WHAT TO DO:
Look below for the line holding "15.9 Å³/atom | - |" and the line holding "20.2 Å³/atom | - |". Transcribe exactly those lines and all lines between them, nothing more.

* * * *

Calculated properties

| Crystal | Space group | System | Theory | Remark | Result | experiment |
|---|---|---|---|---|---|---|
| Pt2S3Te | No. 2 | P = 2 GPa | SevenNet-l3i5 (machine-learned potential) | doubtful: it relaxed to a cell whose proportions differ from the given one's by over 8% | volume per atom 20.9 Å³/atom | - |
| AsB3InP3 | No. 8 | +1% (001) biaxial strain, out-of-plane dimension fixed | hybrid DFT (HSE06) | - | calculated band gap E_g 0.64 eV | - |
| Mg2Hg6S5Se3 | P3m1 | +2.4% biaxial strain in the (11-20) plane, other dimensions held | DFT (r2SCAN) | - | total energy per atom referenced to zero strain 10.65 meV per atom; average in-plane stress (tensile positive) 2.619 GPa | - |
| Mo7Nb | No. 123 | P = 10 GPa | revTPSS | - | density of electronic states g(E) within roughly 0.2 eV on either side of the Fermi level 0.526 states/eV per atom | - |
| CuNiY | No. 51 | +2% biaxial strain parallel to (100) | DFT (r2SCAN) | - | unit-cell edge length a 3.926 Å; b-axis lattice constant 3.776 Å; length of lattice vector c 7.262 Å; crystal density 6.513 g/cm3; mean NN distance 2.533 Å; minimum first-shell coordination distance d_min of Y 2.936 Å | - |
| Nb2PtNi3 | Pmm2 | - | vdW-DF-cx | - | density of electronic states g(E) within roughly 0.2 eV on either side of the Fermi level 0.710 states/eV per atom | - |
| TiPt5P | P4/mmm | +3% biaxial strain in the (001) plane | PET-OMat-S (machine-learned potential) | - | volume per atom 15.9 Å³/atom | - |
| InRh2U2 | No. 127 | - | DFT (r2SCAN) | doubtful | volume per atom 21.1 Å³/atom | - |
| MnPt9Sc2 | No. 139 | I4/mmm configuration, 56% heteroatomic pairs | DFT (r2SCAN) | - | crystal density 16.97 g/cm3; mean NN distance 2.783 Å; unit-cell edge length a 5.602 Å; length of lattice vector c 23.70 Å | - |
| AsLa4SnTe2 | No. 10 | - | BEEF-vdW | - | density of electronic states g(E) within roughly 0.2 eV on either side of the Fermi level 0.408 states/eV per atom | - |
| scheelite-type LuVO4 | I41/a | +1.5% shear strain between [001] and [100] | DFT (r2SCAN) | - | harmonic mean of the directional hole effective masses 2.111 m₀; total energy per atom referenced to zero strain 0.499 meV per atom; shear stress τ 0.957 GPa | - |
| Ge2LiP3 | No. 44 | - | DFT (PBEsol) | - | volume per atom 20.2 Å³/atom | - |
| ZrSi5CGe5 | P3m1 | - | DFT (PBEsol) | - | density of electronic states g(E) within roughly 0.4 eV on either side of the Fermi level 0.488 states/eV per atom | - |
| Al5CoNi4 | No. 123 | - | DFT (PBEsol) | - | calculated band gap E_g 0.00 eV | - |
| Sc4RhCu2In | R-3m | at 16 GPa | SG4 | - | calculated band gap E_g 0.00 eV | - |
| Ge4HfNi4Zr2 | No. 71 | -0.5% [100] uniaxial strain | PBEsol+DMFT | - | calculated band gap E_g 0.00 eV | - |
| C20H17N3O3 | No. 1 | P = 0.5 GPa | r2SCAN+D3(BJ) | - | volume per atom 9.0 Å³/atom | C20H17N3O3 (P1) at ambient pressure: volume 10.45 Å³/atom (293 K, diffraction) |
| Mg2NSc | No. 166 | same cell size and shape as Mg2InN | PET-OMat-S (machine-learned potential) | - | elastic modulus C44 23.06 GPa; Poisson's ratio (Hill) 0.298; polycrystalline longitudinal sound velocity 6.595 km/s; transverse elastic wave velocity in the polycrystal 3.535 km/s; Debye temperature derived from elastic moduli 454.4 K | - |
| AsF6LiRb2 | No. 225 | ε = -3.6% along [001], all other strain components zero | DFT (r2SCAN) | - | total energy per atom referenced to zero strain 4.507 meV per atom; σ_uniaxial (tensile > 0) -2.985 GPa | - |
| Ti2NiCd5 | I4/mmm | - | AM05 | - | density of electronic states g(E) within roughly 0.2 eV on either side of the Fermi level 0.804 states/eV per atom | - |
| PtFe2CoNi | P4mm | - | DFT (PBEsol) | - | magnetic moment per atom 1.61 μB per atom | - |
| ZrSnPtSe6 | P3m1 | +1% biaxial strain in the (0001) plane | DFT-LDA | - | volume per atom 22.7 Å³/atom | - |
| Ga2SSb2Se5 | No. 8 | +0.75% [001] uniaxial strain | HSE06+D3 | - | volume per atom 24.7 Å³/atom | - |
| Al2As3Ga2Sb | No. 156 | - | DFT (r2SCAN) | - | harmonic mean of the directional hole effective masses 0.218 m₀ | - |
| IrSn2 | No. 225 | +1.5% biaxial strain parallel to (110) | DFT-LDA | - | calculated band gap E_g 0.00 eV | unstrained IrSn2 (Fm-3m): band gap 0 eV (a metal, no gap) |
| Cs4Pb4I3Cl9 | Pm | +2% biaxial strain in the (100) plane | M05-2X | - | calculated band gap E_g 5.87 eV | - |
| FeLi4N2 | No. 71 | - | DFT (PBEsol) | - | E_f -0.32 eV atom⁻¹ | - |
| Bi2CN2O2 | P-3m1 | - | GW (G₀W₀@r2SCAN) | - | calculated minimum vertical band gap 3.215 eV; optical transition energy (median) 6.409 eV | - |
| Sc5Pt4Hg | P4/mmm | - | DFT (r2SCAN) | - | density of electronic states g(E) within roughly 0.2 eV on either side of the Fermi level 0.553 states/eV per atom | - |
| AlHf3Ru4 | No. 166 | - | DFT (PBEsol) | - | B_0 216 GPa | - |
| CuLa3PbS7 | No. 173 | - | hybrid DFT (HSE06) | - | volume per atom 23.9 Å³/atom | - |
| Mg5CrNi2O8 | P4/mmm | - | MS-B86bl | - | magnetic moment per atom 0.45 μB per atom | - |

* * * *

WRITTEN REPLY:
| TiPt5P | P4/mmm | +3% biaxial strain in the (001) plane | PET-OMat-S (machine-learned potential) | - | volume per atom 15.9 Å³/atom | - |
| InRh2U2 | No. 127 | - | DFT (r2SCAN) | doubtful | volume per atom 21.1 Å³/atom | - |
| MnPt9Sc2 | No. 139 | I4/mmm configuration, 56% heteroatomic pairs | DFT (r2SCAN) | - | crystal density 16.97 g/cm3; mean NN distance 2.783 Å; unit-cell edge length a 5.602 Å; length of lattice vector c 23.70 Å | - |
| AsLa4SnTe2 | No. 10 | - | BEEF-vdW | - | density of electronic states g(E) within roughly 0.2 eV on either side of the Fermi level 0.408 states/eV per atom | - |
| scheelite-type LuVO4 | I41/a | +1.5% shear strain between [001] and [100] | DFT (r2SCAN) | - | harmonic mean of the directional hole effective masses 2.111 m₀; total energy per atom referenced to zero strain 0.499 meV per atom; shear stress τ 0.957 GPa | - |
| Ge2LiP3 | No. 44 | - | DFT (PBEsol) | - | volume per atom 20.2 Å³/atom | - |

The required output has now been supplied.